This section contains GPU-specific tips that are not covered in the
[General best practices](#general-best-practices). Obtaining optimal performance
on multi-GPUs is a challenge. A common approach is to use data parallelism.
Scaling through the use of data parallelism involves making multiple copies of
the model, which are referred to as "towers", and then placing one tower on each
of the GPUs. Each tower operates on a different mini-batch of data and then
updates variables, also known as parameters, that need to be shared between
each of the towers. How each tower gets the updated variables and how the
gradients are applied has an impact on the performance, scaling, and convergence
of the model. The rest of this section provides an overview of variable
placement and the towering of a model on multiple GPUs.
@{$performance_models$High-Performance Models} gets into more details regarding
more complex methods that can be used to share and update variables between
towers.
Unless for a special circumstance or for example code, do not feed data
into the session from Python variables, e.g. `dictionary`.
The best approach to handling variable updates depends on the model, hardware,
and even how the hardware has been configured. An example of this, is that two
systems can be built with NVIDIA Tesla P100s but one may be using PCIe and the
other [NVLink](http://www.nvidia.com/object/nvlink.html). In that scenario, the
optimal solution for each system may be different. For real world examples, read
the @{$benchmarks$benchmark} page which details the settings that were optimal
for a variety of platforms. Below is a summary of what was learned from
benchmarking various platforms and configurations:
* **Tesla K80**: If the GPUs are on the same PCI Express root complex and are
able to use [NVIDIA GPUDirect](https://developer.nvidia.com/gpudirect) Peer
to Peer, then placing the variables equally across the GPUs used for
training is the best approach. If the GPUs cannot use GPUDirect, then
placing the variables on the CPU is the best option.

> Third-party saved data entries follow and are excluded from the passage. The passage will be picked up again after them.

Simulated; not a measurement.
{"formula": "Rb6AuI3Cl2", "space_group": "C2/m", "property": "Bader charges", "method": {"name": "r²SCAN+rVV10, with Bader's analysis of the density", "program": "our DFT code", "known_error": "In our tests on over 100 crystals, our DFT code's and VASP's mean charges of an element differed by 0.01 e in the median, and by about 0.3 e at most, in perchlorates, where our DFT code's match a calculation with all the electrons."}, "notes": ["A Bader charge is not an oxidation state: in a salt it's usually smaller, and in an alloy it also counts how the atoms share the space.", "Our own script averages the atoms' charges, and gives any maximum of the density on a bond between two like atoms of a non-metal or metalloid to those atoms.", "The values leave out spin–orbit coupling.", "The remaining notes are on the crystal's structure and ground state.", "In our tests on compounds of Rh, Ir, Pd, Pt or Au with oxygen or a halogen, the gap in r²SCAN+rVV10 was typically 30 to 50% narrower than HSE06's, which may itself be too wide.", "With spin–orbit coupling a gap in r²SCAN+rVV10 is usually too narrow, so it needn't be nearer the real one than the gap without."], "values": {"mean_charges_e": {"Rb": 0.83, "Au": -0.79, "I": -0.81, "Cl": -0.86}, "mean_basin_volumes_Å3": {"Rb": 29.9, "Au": 52.1, "I": 61.8, "Cl": 42.2}}, "structure": {"cell": {"a": 21.471, "b": 4.922, "c": 9.872, "beta": 103.16}, "sites": [["Rb", "4i", 0.1646, 0, 0.1044], ["Rb", "4i", 0.173, 0, 0.5683], ["Rb", "4i", 0.491, 0, 0.7561], ["Au", "2a", 0, 0, 0], ["I", "2c", 0, 0, 0.5], ["I", "4i", 0.336, 0, 0.1663], ["Cl", "4i", 0.3315, 0, 0.6631]], "relaxed_in": "r²SCAN+rVV10", "starting_structure": "a calculated one from the Alexandria database"}, "ground_state": {"method": "r²SCAN+rVV10", "program": "our DFT code", "energy_above_hull_meV_per_atom": 34, "magnetic_order": "none"}, "run_times": {"this_property": ["Our DFT code, r²SCAN+rVV10 single point with Bader charges (12 atoms, 96 k-points): 20 s on 16 vCPUs (Intel Xeon)."]}}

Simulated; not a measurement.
{"formula": "Ba3Mg2Ag7", "space_group": "R-3m", "property": "orbital make-up of the electronic states", "method": {"name": "r²SCAN, with Löwdin's projections of the states", "program": "our DFT code", "known_error": "In our tests on 61 crystals, our DFT code and VASP agreed within 0.05 eV on a centre and 1 point on a share nine times in ten, but another choice of orbitals often changes a share by 10 to 60% of itself, and typically moves a centre by 0.1 eV, or by 0.3 for an early metal's d and 0.7 for a metal's p."}, "notes": ["Our DFT code projects the states on free atoms' orbitals, made orthogonal by Löwdin's method, and our own script averages over energy, so counts and shares are approximate.", "A shell's centre is the mean energy of the middle 80% of its filled states, over all its element's atoms, and its marks are the means around their 10% and 90% points. Its count includes its share of the bonds, so a formally empty shell has one too.", "Energies are from the Fermi level, and states are counted down to −12 eV, or −17 for Ba 5p. A shell may have gaps between its marks, so its centre is a mean and needn't be a level. Weight in a distant band can pull a mark far out, and the centre too.", "Densities of states are of both spins, and are converged to about 5%, except beside narrow peaks and in dips. Those at the Fermi level are averaged over about 0.1 eV, so beside a steep edge they take in its tail.", "The empty d shell of Ba is projected on for the shares, and not for the counts.", "The d shell of Ba is wide enough to take in part of the neighbours' states, so its weight at the Fermi level can be too high.", "These states are calculated without spin–orbit coupling, which would split Ba 5p."], "caution": "Some of these results are doubtful; see the notes after them.", "structure": {"cell": {"a": 6.126, "c": 27.73}, "sites": [["Ba", "3a", 0, 0, 0], ["Ba", "6c", 0, 0, 0.1447], ["Mg", "6c", 0, 0, 0.3291], ["Ag", "3b", 0, 0, 0.5], ["Ag", "18h", 0.1601, 0.8399, 0.4132]], "relaxed_in": "r²SCAN", "starting_structure": "a calculated one from the Alexandria database"}, "values": {"filled_shells": {"Ba 5p": {"electrons_per_atom": 6.0, "centre_eV": -14.29, "lower_mark_eV": -14.7, "upper_mark_eV": -14.0}, "Ag 4d": {"electrons_per_atom": 9.9, "centre_eV": -4.91, "lower_mark_eV": -5.7, "upper_mark_eV": -4.2}}, "states_at_the_fermi_level_per_eV_per_atom": 0.4, "mean_states_per_eV_per_atom_in_ranges_from_the_fermi_level": {"−1.5 to 0 eV": 0.4, "−0.3 to 0 eV": 0.36, "0 to 0.3 eV": 0.48, "0 to 1.5 eV": 0.61}, "shares_at_the_fermi_level_percent": {"Ba 5d": 52, "Ag 4d": 4, "the rest": 45}, "states_at_the_fermi_level_per_eV_per_atom_of_its_element": {"Ba 5d": 0.82, "Ag 4d": 0.025}}, "ground_state": {"method": "r²SCAN", "program": "our DFT code", "energy_above_hull_meV_per_atom": 71, "magnetic_order": "none"}, "notes_on_the_results": {"notes": ["Within 1.5 eV of the Fermi level the density of states, per eV and atom and averaged over about 0.1 eV, is highest (0.88) at the upper end of that range. Within 1.5 eV of the Fermi level it is lowest (0.28) at −1.30 eV.", "The rest of the states lies in shells that aren't named, such as most elements' outer s, or in no orbital, as between the atoms. At the Fermi level it is so large that the named shells are a poor description. Most metals' empty p shells aren't projected on, so their neighbours' counts and shares take in part of that weight."]}, "run_times": {"this_property": ["Our DFT code, r²SCAN single point with density of states, 2 runs (12 atoms, 7×7×7 k-mesh, 13×13×13 k-mesh for the density of states): 39 to 45 s each on 16 vCPUs (AMD EPYC).", "Of these, the runs added for the analysis of the shells (methods run: r²SCAN) used 10 vCPU-minutes.", "Of these, the runs added for the analysis of the Fermi level (methods run: r²SCAN) used 12 vCPU-minutes.", "A calculation may also rest on runs that weren't added for it."]}}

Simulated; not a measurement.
{"formula": "CsHgScCl6", "space_group": "P312", "property": "effective masses", "method": {"name": "r²SCAN+rVV10 without spin–orbit coupling or phonons, as the bare bands' conductivity masses, averaged over each edge's carriers at 300 K", "program": "The DFT code and BoltzTraP2 26.3.1", "known_error": "We have no test on bands as narrow as its holes', whose masses depend strongly on the functional, and whose real carriers often hop as small polarons, while in our tests the electrons' masses of 12 semiconductors were 8% off HSE06's."}, "notes": ["A carrier's mass is the harmonic mean over directions.", "The distance to the next band is the least at one k-point, among the states within 0.1 eV of the edge.", "Spin–orbit coupling on its heavy atoms can change the masses markedly.", "Coordinates of k are in the reciprocal axes of the conventional cell.", "The remaining notes are on the crystal's structure and ground state.", "The gap of a halide in r²SCAN+rVV10 is typically 25 to 35% too narrow, by our tests."], "caution": "Some of these results are doubtful; see the notes after them.", "structure": {"cell": {"a": 6.722, "c": 7.629}, "sites": [["Cs", "1a", 0, 0, 0], ["Hg", "1d", "1/3", "2/3", 0.5], ["Sc", "1f", "2/3", "1/3", 0.5], ["Cl", "6l", 0.382, 0.0199, 0.3068]], "relaxed_in": "r²SCAN+rVV10", "starting_structure": "a calculated one from the Alexandria database"}, "values": {"electron_mass_mₑ": 1.4, "electron_masses_by_direction_mₑ": {"in the ab plane": 1.0, "along c": 5.5}, "electron_density_of_states_mass_mₑ": 1.5, "effective_density_of_conduction_states_at_300_K_per_cm3": 4.4e+19, "conduction_bottom_at": "Γ", "distance_to_the_next_conduction_band_eV": 0.99, "hole_mass_mₑ": 8.5, "hole_masses_by_direction_mₑ": {"in the ab plane": 6.6, "along c": 20}, "hole_density_of_states_mass_mₑ": 15, "effective_density_of_valence_states_at_300_K_per_cm3": 1.4e+21, "valence_top_at": "Γ", "distance_to_the_next_valence_band_eV": 0.0}, "ground_state": {"method": "r²SCAN+rVV10", "program": "dft", "energy_above_hull_meV_per_atom": 59, "magnetic_order": "none"}, "notes_on_the_results": {"notes": ["With spin–orbit coupling the valence top is at a point near k = (0, 0, 0.17), so the holes' masses may differ from these."]}, "run_times": {"this_property": ["r²SCAN+rVV10 single point with band energies, 2 runs (9 atoms, 48 k-points): 7 s (bands at 1 k-point) and 14 s (bands at 33 k-points) on 4 vCPUs (Intel Xeon).", "r²SCAN+rVV10 single point with band energies, 4 runs (9 atoms, 48 k-points): from 7 s (bands at 60 k-points) to 22 s (bands at 320 k-points) on 16 vCPUs, summing to 60 s.", "BoltzTraP2, band interpolation and Boltzmann transport (9 atoms, 3 bands, 230 irreducible k-points): 2 s on 4 vCPUs (AMD EPYC).", "Together these used 18 vCPU-minutes."]}}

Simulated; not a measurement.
{"formula": "TlCuScCl6", "space_group": "C2", "property": "Bader charges", "method": {"name": "r²SCAN+U+rVV10 (U = 3 eV on Cu), with Bader's analysis of the density", "program": "our DFT code", "known_error": "In our tests on over 100 crystals, our DFT code's and VASP's mean charges of an element differed by 0.01 e in the median, and by about 0.3 e at most, in perchlorates, where our DFT code's match a calculation with all the electrons."}, "notes": ["Sites are numbered by element in the order of the structure's list, and are given only where an element's atoms differ by 0.05 e or more.", "A Bader charge is not an oxidation state: in a salt it's usually smaller, and in an alloy it also counts how the atoms share the space.", "Our own script averages the atoms' charges, and gives any maximum of the density on a bond between two like atoms of a non-metal or metalloid to those atoms.", "The values leave out spin–orbit coupling.", "The remaining notes are on the crystal's structure and ground state.", "In our tests on five chlorides and bromides, the gap in r²SCAN with a U was up to 1.5 eV too narrow.", "r²SCAN+U+rVV10 can choose the wrong magnetic order, or give one to a crystal that really has none.", "Where Cu is beyond divalent, the gap and the moments can be false: r²SCAN with a U gave both to LaCuO₃, whose films are paramagnetic metals (Wang et al., arXiv:2504.07369, 2025)."], "values": {"mean_charges_e": {"Tl": 0.8, "Cu": 1.03, "Sc": 2.01, "Cl": -0.64}, "charges_of_unlike_sites_e": {"Cl1": -0.61, "Cl2": -0.69, "Cl3": -0.63}, "mean_basin_volumes_Å3": {"Tl": 31.8, "Cu": 10.9, "Sc": 9.7, "Cl": 30.9}}, "structure": {"cell": {"a": 6.717, "b": 10.627, "c": 6.837, "beta": 94.98}, "sites": [["Tl", "2a", 0, 0, 0], ["Cu", "2b", 0, 0.3158, 0.5], ["Sc", "2b", 0, 0.6598, 0.5], ["Cl", "4c", 0.1178, 0.4722, 0.7104], ["Cl", "4c", 0.178, 0.7946, 0.7396], ["Cl", "4c", 0.1867, 0.1661, 0.6786]], "relaxed_in": "r²SCAN+U+rVV10 (U = 3 eV on Cu)", "starting_structure": "a calculated one from the Alexandria database"}, "ground_state": {"method": "r²SCAN+U+rVV10", "program": "our DFT code", "energy_above_hull_meV_per_atom": 38, "magnetic_order": "antiferromagnetic"}, "notes_on_the_results": {"notes": ["The basins leave out 2% of the cell, where the density is under 0.001 electrons per bohr³."]}, "run_times": {"this_property": ["Our DFT code, r²SCAN+U+rVV10 single point with Bader charges (18 atoms, 96 k-points, spin-polarised): 2.5 min on 16 vCPUs (Intel Xeon)."]}}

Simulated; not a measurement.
{"formula": "Tl3InF6", "space_group": "Fm-3m", "property": "refractive index and optical absorption", "method": {"name": "r²SCAN by independent particles, moved to HSE06's gap, without excitons, local fields, phonons or spin–orbit coupling", "program": "dft", "known_error": "In our tests on 54 crystals with direct gaps over 1.2 eV, it missed the refractive index measured below the gap by 3% on average, while Abbe numbers were about a quarter too high, and absorption near the edge was often only half the measured."}, "notes": ["If p, d or f levels of Tl form a band edge, spin–orbit coupling mixes them, which can brighten a weak or forbidden transition, though not one that parity forbids.", "The onsets share the error of HSE06's gap. In our tests on ten halides of Tl or Pb, HSE06 without spin–orbit coupling missed the measured gap by 0.3 eV on average, either way.", "In our tests on five halides of Tl or Pb, HSE06's gap with the coupling was 0.4 to 1.0 eV narrower than the measured one.", "The remaining notes are on the crystal's structure and ground state.", "Without spin–orbit coupling, the gap in r²SCAN of a halide of Tl or Pb is typically about 10% too narrow.", "With spin–orbit coupling a gap in r²SCAN is usually too narrow, so it needn't be nearer the real one than the gap without."], "caution": "Some of these results are doubtful; see the notes after them.", "structure": {"cell": {"a": 9.303}, "sites": [["Tl", "4a", 0, 0, 0], ["Tl", "8c", 0.25, 0.25, 0.25], ["In", "4b", 0.5, 0.5, 0.5], ["F", "24e", 0.2776, 0, 0]], "relaxed_in": "r²SCAN", "starting_structure": "a calculated one from the Materials Cloud three-dimensional crystals database, as copied in the data set Massive Atomic Diversity"}, "values": {"refractive_index_at_long_wavelengths": 1.78, "electronic_permittivity": 3.17, "refractive_index_at_589_nm": 1.83, "abbe_number": 21, "onset_of_direct_absorption_at_1_per_μm_eV": 3.68, "onset_above_band_gap_eV": 0.03, "onset_of_direct_absorption_at_10_per_μm_eV": 3.85, "direct_absorption_at_589_nm_per_μm": 0, "efficiency_of_an_ideal_solar_cell_0.5_μm_thick_by_direct_absorption_percent": 0.6}, "measured": ["Measured: refractive index 1.746 (cubic, single crystal, at 589 nm)."], "ground_state": {"method": "r²SCAN", "program": "dft", "energy_above_hull_meV_per_atom": 54, "magnetic_order": "none"}, "notes_on_the_results": {"notes": ["Every transition is moved up by 0.67 eV, which makes the least direct gap 3.68 eV, as in HSE06. The band gap in HSE06 is 3.66 eV, and without phonons nothing is absorbed between the two.", "The transition across r²SCAN's least direct gap, at W, is weak: its Kane energy 2|p|²/m is 0.63 eV, as a mean over polarisations. The first transition at that point whose mean Kane energy is 1 eV or more lies 1.41 eV higher.", "Up to 11 eV, the mean ε₂, smoothed, has peaks of 1.0 at 4.0 eV, 1.3 at 5.3 eV, 4.7 at 7.4 eV and 5.1 at 8.6 eV.", "Spin–orbit coupling, which is left out, narrows the least direct gap by 0.22 eV, and may move the onsets by as much.", "The remaining notes are on the crystal's structure and ground state.", "Another structure of this formula, one from Alexandria in space group P2_1/c, lies 54 meV per atom below the crystal."]}, "run_times": {"this_property": ["HSE06 single point (10 atoms, 4×4×4 k-mesh): 10 s on 16 vCPUs (AMD EPYC).", "r²SCAN single point with independent-particle optics, 2 runs (10 atoms, 5×5×5 k-mesh): 7 s (1 k-point for the optics, 19 empty bands) and 29 s (40 empty bands) on 4 vCPUs (AMD EPYC).", "Together these used 5.1 vCPU-minutes."]}}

* **Titan X (Maxwell and Pascal), M40, P100, and similar**: For models like
ResNet and InceptionV3, placing variables on the CPU is the optimal setting,
but for models with a lot of variables like AlexNet and VGG, using GPUs with
`NCCL` is better.
A common approach to managing where variables are placed, is to create a method
to determine where each Op is to be placed and use that method in place of a
specific device name when calling `with tf.device():`. Consider a scenario where
a model is being trained on 2 GPUs and the variables are to be placed on the
CPU. There would be a loop for creating and placing the "towers" on each of the
2 GPUs. A custom device placement method would be created that watches for Ops
of type `Variable`, `VariableV2`, and `VarHandleOp` and indicates that they are
to be placed on the CPU. All other Ops would be placed on the target GPU.
The building of the graph would proceed as follows:
* On the first loop a "tower" of the model would be created for `gpu:0`.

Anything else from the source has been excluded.